→ Your assignment:
For the listing below, print exactly the lines from the line with "SrAl2Te2Se2 (space group" to the line with "In₂Se₅ (space group", both included, and nothing beyond them.

→ Records to use:

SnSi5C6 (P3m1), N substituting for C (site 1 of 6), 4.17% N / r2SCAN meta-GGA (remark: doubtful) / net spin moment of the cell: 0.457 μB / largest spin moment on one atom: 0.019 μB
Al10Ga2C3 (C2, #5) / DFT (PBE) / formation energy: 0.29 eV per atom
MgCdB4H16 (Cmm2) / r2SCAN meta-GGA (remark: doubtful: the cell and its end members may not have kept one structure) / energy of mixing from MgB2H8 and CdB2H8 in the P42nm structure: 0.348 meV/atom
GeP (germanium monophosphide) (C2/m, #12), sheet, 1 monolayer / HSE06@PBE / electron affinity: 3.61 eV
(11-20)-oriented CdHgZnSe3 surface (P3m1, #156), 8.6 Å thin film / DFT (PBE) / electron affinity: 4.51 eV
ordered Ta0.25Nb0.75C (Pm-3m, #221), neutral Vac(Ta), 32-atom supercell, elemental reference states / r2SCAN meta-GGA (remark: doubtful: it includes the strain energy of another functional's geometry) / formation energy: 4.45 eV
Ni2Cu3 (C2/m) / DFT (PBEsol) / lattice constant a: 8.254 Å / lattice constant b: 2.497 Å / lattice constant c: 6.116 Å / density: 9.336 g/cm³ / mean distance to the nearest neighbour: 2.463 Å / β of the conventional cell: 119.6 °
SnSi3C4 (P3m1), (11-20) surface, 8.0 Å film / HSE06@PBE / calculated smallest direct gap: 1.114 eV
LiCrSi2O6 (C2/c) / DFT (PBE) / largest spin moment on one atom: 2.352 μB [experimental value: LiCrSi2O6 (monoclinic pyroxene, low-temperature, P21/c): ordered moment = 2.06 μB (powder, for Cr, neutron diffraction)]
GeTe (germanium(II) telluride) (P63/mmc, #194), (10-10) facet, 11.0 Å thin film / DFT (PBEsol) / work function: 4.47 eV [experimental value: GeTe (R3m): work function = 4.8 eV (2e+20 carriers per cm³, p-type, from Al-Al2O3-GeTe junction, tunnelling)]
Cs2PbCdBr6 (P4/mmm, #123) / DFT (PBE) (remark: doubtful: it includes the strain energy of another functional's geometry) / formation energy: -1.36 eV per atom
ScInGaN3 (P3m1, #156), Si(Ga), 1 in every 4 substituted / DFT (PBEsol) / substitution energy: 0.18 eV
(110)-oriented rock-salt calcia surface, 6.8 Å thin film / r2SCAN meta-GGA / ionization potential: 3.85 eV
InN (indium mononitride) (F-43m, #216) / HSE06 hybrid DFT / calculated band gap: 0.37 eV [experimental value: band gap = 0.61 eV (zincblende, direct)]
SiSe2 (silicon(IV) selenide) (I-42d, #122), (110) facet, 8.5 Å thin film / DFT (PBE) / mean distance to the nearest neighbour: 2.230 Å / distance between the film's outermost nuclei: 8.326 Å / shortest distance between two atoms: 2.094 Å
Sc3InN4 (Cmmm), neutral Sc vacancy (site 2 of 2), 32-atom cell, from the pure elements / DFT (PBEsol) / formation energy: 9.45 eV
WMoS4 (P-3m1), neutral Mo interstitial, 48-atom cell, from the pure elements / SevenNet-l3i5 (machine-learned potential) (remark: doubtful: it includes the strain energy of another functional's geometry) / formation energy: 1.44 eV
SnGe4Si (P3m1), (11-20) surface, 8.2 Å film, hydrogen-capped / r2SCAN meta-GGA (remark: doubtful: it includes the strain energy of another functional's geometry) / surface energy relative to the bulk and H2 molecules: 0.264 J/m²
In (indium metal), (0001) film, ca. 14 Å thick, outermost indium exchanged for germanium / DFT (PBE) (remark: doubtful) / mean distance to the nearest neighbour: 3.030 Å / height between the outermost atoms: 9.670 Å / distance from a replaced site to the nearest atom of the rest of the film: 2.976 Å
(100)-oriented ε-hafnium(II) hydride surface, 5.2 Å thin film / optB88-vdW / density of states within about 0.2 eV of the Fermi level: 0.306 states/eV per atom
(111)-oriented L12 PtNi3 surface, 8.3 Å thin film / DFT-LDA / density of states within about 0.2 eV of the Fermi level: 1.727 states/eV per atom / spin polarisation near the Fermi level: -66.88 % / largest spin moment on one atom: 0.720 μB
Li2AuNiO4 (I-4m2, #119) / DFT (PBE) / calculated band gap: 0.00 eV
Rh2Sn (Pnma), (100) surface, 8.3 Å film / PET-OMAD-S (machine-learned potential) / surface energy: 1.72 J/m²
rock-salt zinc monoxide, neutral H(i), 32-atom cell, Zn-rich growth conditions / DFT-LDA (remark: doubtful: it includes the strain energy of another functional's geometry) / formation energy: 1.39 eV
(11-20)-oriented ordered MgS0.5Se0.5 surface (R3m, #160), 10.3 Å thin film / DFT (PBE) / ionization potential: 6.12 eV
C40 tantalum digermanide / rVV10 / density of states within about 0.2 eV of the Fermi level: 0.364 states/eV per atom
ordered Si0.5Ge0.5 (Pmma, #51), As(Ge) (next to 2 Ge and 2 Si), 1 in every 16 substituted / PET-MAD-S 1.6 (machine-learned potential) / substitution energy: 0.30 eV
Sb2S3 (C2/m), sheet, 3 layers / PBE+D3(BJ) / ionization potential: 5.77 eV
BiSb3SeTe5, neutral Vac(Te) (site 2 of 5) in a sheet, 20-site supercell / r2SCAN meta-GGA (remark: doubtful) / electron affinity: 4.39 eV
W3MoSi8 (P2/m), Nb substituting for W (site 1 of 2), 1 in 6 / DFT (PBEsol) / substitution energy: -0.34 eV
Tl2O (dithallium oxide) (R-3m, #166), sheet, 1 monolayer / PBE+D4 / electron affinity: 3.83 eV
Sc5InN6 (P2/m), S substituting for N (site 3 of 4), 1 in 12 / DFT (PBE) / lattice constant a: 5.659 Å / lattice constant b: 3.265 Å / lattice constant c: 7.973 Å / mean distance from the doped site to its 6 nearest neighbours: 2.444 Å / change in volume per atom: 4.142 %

* * *

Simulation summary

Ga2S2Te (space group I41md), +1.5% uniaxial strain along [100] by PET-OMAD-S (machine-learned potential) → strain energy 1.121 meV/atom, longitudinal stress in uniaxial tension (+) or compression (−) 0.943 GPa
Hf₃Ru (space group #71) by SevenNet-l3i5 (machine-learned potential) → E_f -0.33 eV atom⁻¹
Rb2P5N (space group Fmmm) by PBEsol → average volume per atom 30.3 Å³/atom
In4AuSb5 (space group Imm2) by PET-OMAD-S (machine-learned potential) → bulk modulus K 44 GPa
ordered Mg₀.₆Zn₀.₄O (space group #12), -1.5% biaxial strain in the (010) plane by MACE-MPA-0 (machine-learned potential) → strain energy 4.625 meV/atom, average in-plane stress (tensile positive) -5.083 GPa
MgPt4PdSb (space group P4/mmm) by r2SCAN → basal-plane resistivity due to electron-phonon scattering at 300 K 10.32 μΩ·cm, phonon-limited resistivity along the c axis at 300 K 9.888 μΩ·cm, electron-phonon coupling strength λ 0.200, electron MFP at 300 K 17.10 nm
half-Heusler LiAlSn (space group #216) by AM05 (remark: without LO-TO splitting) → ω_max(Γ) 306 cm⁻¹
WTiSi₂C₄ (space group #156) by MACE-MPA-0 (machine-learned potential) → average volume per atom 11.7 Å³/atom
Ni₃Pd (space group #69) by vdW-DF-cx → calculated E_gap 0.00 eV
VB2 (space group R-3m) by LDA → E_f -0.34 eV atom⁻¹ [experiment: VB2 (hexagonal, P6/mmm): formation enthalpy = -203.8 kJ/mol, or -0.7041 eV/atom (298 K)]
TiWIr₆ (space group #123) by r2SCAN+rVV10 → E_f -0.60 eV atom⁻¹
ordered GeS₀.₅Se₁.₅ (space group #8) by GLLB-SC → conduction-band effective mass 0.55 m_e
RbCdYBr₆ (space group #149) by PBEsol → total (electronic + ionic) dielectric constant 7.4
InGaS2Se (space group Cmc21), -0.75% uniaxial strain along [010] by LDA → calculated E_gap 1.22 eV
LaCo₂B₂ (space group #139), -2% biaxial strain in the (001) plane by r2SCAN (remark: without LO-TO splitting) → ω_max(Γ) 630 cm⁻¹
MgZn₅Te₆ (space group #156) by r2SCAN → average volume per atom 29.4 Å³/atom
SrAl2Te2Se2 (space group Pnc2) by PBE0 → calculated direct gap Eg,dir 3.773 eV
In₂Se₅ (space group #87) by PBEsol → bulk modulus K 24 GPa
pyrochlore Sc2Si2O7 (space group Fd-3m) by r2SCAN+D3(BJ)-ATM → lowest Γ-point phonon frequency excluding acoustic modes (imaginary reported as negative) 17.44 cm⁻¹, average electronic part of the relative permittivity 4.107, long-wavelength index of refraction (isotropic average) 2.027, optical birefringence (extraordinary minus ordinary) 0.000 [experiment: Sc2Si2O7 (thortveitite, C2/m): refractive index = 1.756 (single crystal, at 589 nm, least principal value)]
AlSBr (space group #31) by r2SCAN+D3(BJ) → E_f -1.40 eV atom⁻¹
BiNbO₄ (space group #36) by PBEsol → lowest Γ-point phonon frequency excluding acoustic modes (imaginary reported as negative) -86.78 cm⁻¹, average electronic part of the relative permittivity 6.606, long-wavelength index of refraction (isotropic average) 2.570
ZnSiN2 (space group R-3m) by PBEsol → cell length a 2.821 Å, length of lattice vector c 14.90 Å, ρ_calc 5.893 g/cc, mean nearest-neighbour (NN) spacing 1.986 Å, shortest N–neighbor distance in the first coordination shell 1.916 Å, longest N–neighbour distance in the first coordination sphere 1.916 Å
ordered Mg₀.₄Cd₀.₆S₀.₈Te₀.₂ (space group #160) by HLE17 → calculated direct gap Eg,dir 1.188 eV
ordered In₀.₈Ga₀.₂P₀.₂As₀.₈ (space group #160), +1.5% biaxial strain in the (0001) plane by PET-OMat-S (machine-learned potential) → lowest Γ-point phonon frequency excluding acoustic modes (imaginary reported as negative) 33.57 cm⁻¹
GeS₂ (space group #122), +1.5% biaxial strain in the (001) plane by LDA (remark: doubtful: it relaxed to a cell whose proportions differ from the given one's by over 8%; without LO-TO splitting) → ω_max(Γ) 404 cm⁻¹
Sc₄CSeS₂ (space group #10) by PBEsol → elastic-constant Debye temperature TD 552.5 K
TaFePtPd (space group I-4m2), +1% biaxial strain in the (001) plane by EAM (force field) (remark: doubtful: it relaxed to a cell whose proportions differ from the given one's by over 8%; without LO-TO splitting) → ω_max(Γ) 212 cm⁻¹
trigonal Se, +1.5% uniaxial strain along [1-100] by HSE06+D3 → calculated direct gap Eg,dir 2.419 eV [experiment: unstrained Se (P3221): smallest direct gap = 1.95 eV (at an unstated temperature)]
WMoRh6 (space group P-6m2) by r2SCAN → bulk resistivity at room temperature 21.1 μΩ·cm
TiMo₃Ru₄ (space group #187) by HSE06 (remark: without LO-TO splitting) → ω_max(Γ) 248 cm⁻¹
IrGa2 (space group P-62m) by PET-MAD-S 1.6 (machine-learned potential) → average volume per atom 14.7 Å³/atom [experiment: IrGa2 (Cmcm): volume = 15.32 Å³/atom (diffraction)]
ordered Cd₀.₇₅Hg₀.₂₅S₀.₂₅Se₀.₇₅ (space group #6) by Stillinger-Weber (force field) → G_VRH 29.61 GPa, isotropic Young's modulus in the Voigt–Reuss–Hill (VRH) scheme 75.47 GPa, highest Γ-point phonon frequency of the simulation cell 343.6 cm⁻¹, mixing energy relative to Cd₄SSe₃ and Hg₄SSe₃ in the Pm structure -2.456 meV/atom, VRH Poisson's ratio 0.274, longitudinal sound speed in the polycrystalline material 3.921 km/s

→ Answer for the task:
SrAl2Te2Se2 (space group Pnc2) by PBE0 → calculated direct gap Eg,dir 3.773 eV
In₂Se₅ (space group #87) by PBEsol → bulk modulus K 24 GPa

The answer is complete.